Th Mayor's office is now beginning to give precise flesh to policies, outlined in my election manifesto, that will make London, in 10 years' time, both a physically different and a better city to live and work in. Two of these - support for tall buildings in central London, subject to certain conditions, and the congestion charge - have a high profile in discussions on urban policy. It is therefore important to understand their relation to the city's overall economic policy.

The planning support being given to the construction of Norman Foster's Swiss Re "gherkin" building, on the site of the former Baltic Exchange, has aroused a storm of criticism in certain quarters. Simon Jenkins, in the Evening Standard, attacked all those responsible with unrestrained ferocity, even invoking warnings about corruption. In reality the building well illustrates principles that should be applied in London.

Economic globalisation means that London will become, to an even greater extent, a crucial locus for business. In a world in which countries compete, a larger part of this will necessarily be felt by their capitals. Many international companies, particularly in the expanding service sector, will either come to London or they will not come to the UK at all. Other countries recognise this trend in the resources they are pumping into, for example, Paris and Berlin.

Office and commercial space in London will be under increasing pressure. Unless London is to become an impossible sprawl, with still-greater pressure on the green belt, it has to build upwards. (The other half of the strategy is development of brownfield sites.) Construction of high buildings will improve their commercial potential, and the city must receive some of the benefits for its development.

This is not reducible merely to direct revenue from planning gain. The first requirement is architectural quality. If the commercial operation of buildings is to be improved they must employ the best architects. Indeed I will not support major planning applications that do not embody this approach. Norman Foster's Swiss Re building is an outstanding example.

One of the most widespread complaints received during the mayoral campaign was that local inhabitants are left looking through wire mesh fences at large construction developments without the benefits flowing into the community. Any developer promising glibly that their programme has been thoroughly examined to make sure that the maximum benefits flow into the local community, but is unable to remember what these are - as occurred with one planning discussion - will get short shrift.

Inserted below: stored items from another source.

This document contains no calculations or measurements, only machine-learned estimates of what each named method would give. Some random noise has been added.

The ML-estimated HSE data give the E_bind for neutral defects (isolated defects minus complex) for the Y_Al-Ta_i complex in corundum (Al2O3) as 0.57 eV.
Q: What is the ML-estimated HSE binding energy (positive if they attract) (between neutral defects) for interstitial Fe next to interstitial Na in BN (F-43m)? A: 3.11 eV.
When the Zr-W pair (Zr_{i}–W_{i}) in GaN (gallium nitride) is treated with ML-estimated HSE, the association energy for neutral pair from neutral constituents (isolated defects minus complex) is 2.5 eV.
What does ML-estimated HSE give for the E_bind (neutral pair from neutral constituents, energy cost of separating the pair) of a Be–Li defect pair (Be_Si–Li_i) in 4H-silicon carbide? 3.3 eV.
The value we adopt for the ML-estimated HSE E_bind (neutral pair from neutral constituents, energy released on pairing) of the (Ni_Ti + Be_Ti) complex in rutile TiO2 is 0.2 eV.
For the boron–vacancy complex (Bᵢ–V_O) in monoclinic HfO₂ (P2₁/c), ML-estimated HSE gives the Eb (neutral defects, energy cost of separating the pair) as about 1.36 eV.
The ML-estimated HSE data give the binding energy of the complex (neutral defects, > 0 is attractive) for the (Ni_Sn + Cl_O) complex in rutile SnO2 (#136) as 3.06 eV.
With the ML-estimated HSE functional, the binding energy (positive if they attract) (between neutral defects) for the Fe-P pair (Fe_i–P_Hf) in m-HfO2 works out to 4.3 eV.
For a system consisting of the Sb_Ti-V_Ti complex in antiferrodistortive O3SrTi, the ML-estimated HSE binding energy (positive if they attract) (between neutral defects) is 3.5 eV.
For F on O's site next to H on O's site in bixbyite In2O3 (Ia-3), the ML-estimated HSE association energy (neutral defects, isolated defects minus complex) is 0.0 eV.
The binding energy E<sub>b</sub> (neutral pair from neutral constituents, isolated defects minus complex) that ML-estimated HSE assigns to Na on Zn's site next to interstitial B in zinc-blende ZnSe (F-43m) is about 2.8 eV.
For the (Mn$_{\mathrm{Ga}}$ + Te$_{\mathrm{Sb}}$) complex in GaSb, the binding energy (positive if they attract) (between neutral defects) expected from ML-estimated HSE is 0.7 eV.
For a F–Cr defect pair (F_i–Cr_B) in cubic BAs, the binding energy (positive if they attract) (between neutral defects) at the ML-estimated HSE level of theory is about 1.36 eV.
For Hf on Ge's site next to interstitial H in alpha-quartz GeO2 (P3121), ML-estimated HSE gives the complex binding energy (positive = bound) for neutral defects as about 1.1 eV.
As for a C dopant on a Te site next to Al in an interstitial position in cubic cadmium telluride, the complex binding energy for neutral pair from neutral constituents (positive = bound) with ML-estimated HSE comes out at about 3.5 eV.
In this work, the pair binding energy (positive means attraction) for neutral defects for Au_i–Cr_i in cubic scandia (Ia-3) at the ML-estimated HSE level is 2.9 eV.
The ML-estimated HSE binding energy (positive if they attract) (between neutral defects) for S on P's site next to Si on In's site in zinc-blende InP (F-43m) is -0.14 eV.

Additionally, projects must aid, not worsen, London's transport bottlenecks. One of the strong points of the Swiss Re development is that the only proposed car parking is for disabled access. The entire complex would be served by public transport. Integration of major projects with the transport system will be a major criterion, and proposals involving large numbers of underground car parks are likely to be examined with a very critical eye.

Over a decade, this policy of building high buildings will change London's appearance. But, provided the criteria are adhered to, it will be better both economically and for the quality of life in the city.

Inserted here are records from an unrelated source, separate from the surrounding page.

Surrogate-model predictions

Q: What does ML-r2SCAN+rVV10 give for a trigonal Sc2C(10-10)/cubic ThN(100) junction?
A: The work of separation per unit area is 1.67 J/m2.

Q: What does ML-r2SCAN+rVV10 give for a cubic Ge(110)/orthorhombic NdRhO3(001) junction?
A: The work of separation per unit area is 2.06 J/m2.

Task: estimate the ML-r2SCAN+rVV10 result for a cubic LaSn3(111)/orthorhombic PdSi(011) junction.
Answer: work of separation per unit area 1.82 J/m2

Task: estimate the ML-r2SCAN+rVV10 result for a tetragonal Hf3Si2(100)/tetragonal Ga2AsP(100) [zincblende (110)] junction (remark: this method failed a lab check: work of separation).
Answer: work of separation per unit area 2.44 J/m2

Q: What does ML-r2SCAN+rVV10 give for Fm-3m CoSi2(110) on R-3 ZnPtF6(01-12) (remark: this method failed a lab check: work of separation)?
A: The work of separation per unit area is 1.47 J/m2.

Task: estimate the ML-r2SCAN+rVV10 result for Cmcm TiSi2(021) on R-3m YOF(01-12) (remark: this method failed a lab check: work of separation).
Answer: work of separation per unit area 0.82 J/m2

Task: estimate the ML-r2SCAN+rVV10 result for a hexagonal HfB2(0001)/cubic ZrRh3(111) junction.
Answer: work of separation per unit area 5.36 J/m2

Task: estimate the ML-r2SCAN+rVV10 result for a tetragonal Nb5Te4(110)/hexagonal Si3N4(10-10) junction (remark: this method failed a lab check: work of separation).
Answer: work of separation per unit area 1.07 J/m2

Task: estimate the ML-r2SCAN+rVV10 result for an orthorhombic VB(111)/cubic MgO(100) junction (remark: this method failed a lab check: work of separation).
Answer: work of separation per unit area 0.8 J/m2

Task: estimate the ML-r2SCAN+rVV10 result for a tetragonal SrMoO4(001)/rhombohedral NaInS2(10-14) junction.
Answer: work of separation per unit area 0.68 J/m2

Task: estimate the ML-r2SCAN+rVV10 result for Pm-3m TbHg(111) on P63/mmc Mo2GaC(0001).
Answer: work of separation per unit area 3.72 J/m2

Q: What does ML-r2SCAN+rVV10 give for a cubic TiRu(110)/orthorhombic Nb3B4(001) junction?
A: The work of separation per unit area is 4.46 J/m2.

Q: What does ML-r2SCAN+rVV10 give for a cubic ZrB12(100)/orthorhombic Rh2O3(100) junction (remark: this method failed a lab check: work of separation)?
A: The work of separation per unit area is 3.95 J/m2.

Q: What does ML-r2SCAN+rVV10 give for a monoclinic TaSe3(001)/cubic ZrCoBi(110) junction (remark: this method failed a lab check: work of separation)?
A: The work of separation per unit area is 1.27 J/m2.

Q: What does ML-r2SCAN+rVV10 give for a cubic AlSb(110)/cubic BP(100) junction?
A: The work of separation per unit area is 1.64 J/m2.

Task: estimate the ML-r2SCAN+rVV10 result for an orthorhombic BeO2H2(001)/cubic TbNiSb(100) junction.
Answer: work of separation per unit area 1.11 J/m2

Machine-learning estimates, not calculations

monoclinic Ag2SiS3 (001) on top of tetragonal MgSb2O6 (100); surrogate r²SCAN+rVV10; work of separation W_sep: 0.54 J/m2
These calculated values have been blurred a little, so none is exact

approximate DFT (r2SCAN) predicts that diffusion of interstitial carbon in bixbyite scandium oxide (q=+4) has a ΔE$_m$ for 3D migration of 1.83 eV.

Machine-learning estimates, not calculations

According to ML-HSE06, migration of the Re_C–Vac_C pair in 3C-SiC (F-43m, no. 216) (1- charge state) has a migration barrier of 4.74 eV.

Transport is the heart of the second key economic policy announced last week - the proposal to introduce traffic congestion charges in a part of the central city. The issue is simple. London's transport problem, as with every major city, cannot be solved on the basis of individual cars. The road-building programmes required for such a solution are financially impossible, not only because of construction costs but because of the properties that would have to be purchased, and the widespread devastation of the city's fabric that would be required. The only solution is a steady increase in the proportion of passengers carried by public and social transport, including taxis. Without this, congestion will continue both to erode London's business efficiency and to blight its inhabitants' quality of life.

Solving this requires, first and foremost, an improvement in public transport. But in order for the above-ground transport system in central London to function properly, congestion has to be reduced. The congestion charge is part of the overall transport strategy for London. The reality is that all candidates in the mayoral election in London knew that the congestion charge is necessary - including those who opposed it publicly, such as Steve Norris, or advocated that it be delayed, such as Frank Dobson.

A clash of timing did arise during the Comprehensive Spending Review. When the Government put all the bids for spending on health, education, transport and other fields through the Treasury computer, it found out that it would push too much money through the system in a short period - a fall-out from the excessively restrictive spending policies of the first two years of the Government. Transport spending, which has longer lead times and is less politically sensitive, was therefore put back in time compared to health and education. This is not a foolish judgement from a macro-economic point of view - given the starting point.

The problem is that, for London, timing is crucial. In order to make the congestion charge politically acceptable, improvements in public transport have to be delivered before it is introduced. The Government could have dealt with this in its spending plans by introducing an item for congestion charging, or giving a different time profile to spending. London would have been the only city to take this up in the short term, and therefore the macro-economic implications would have been negligible, but the impact on transport policy in the city would have been great and positive.

That detailed question almost inevitably got lost in the overall brushstrokes of the spending review. But it is a key issue for London.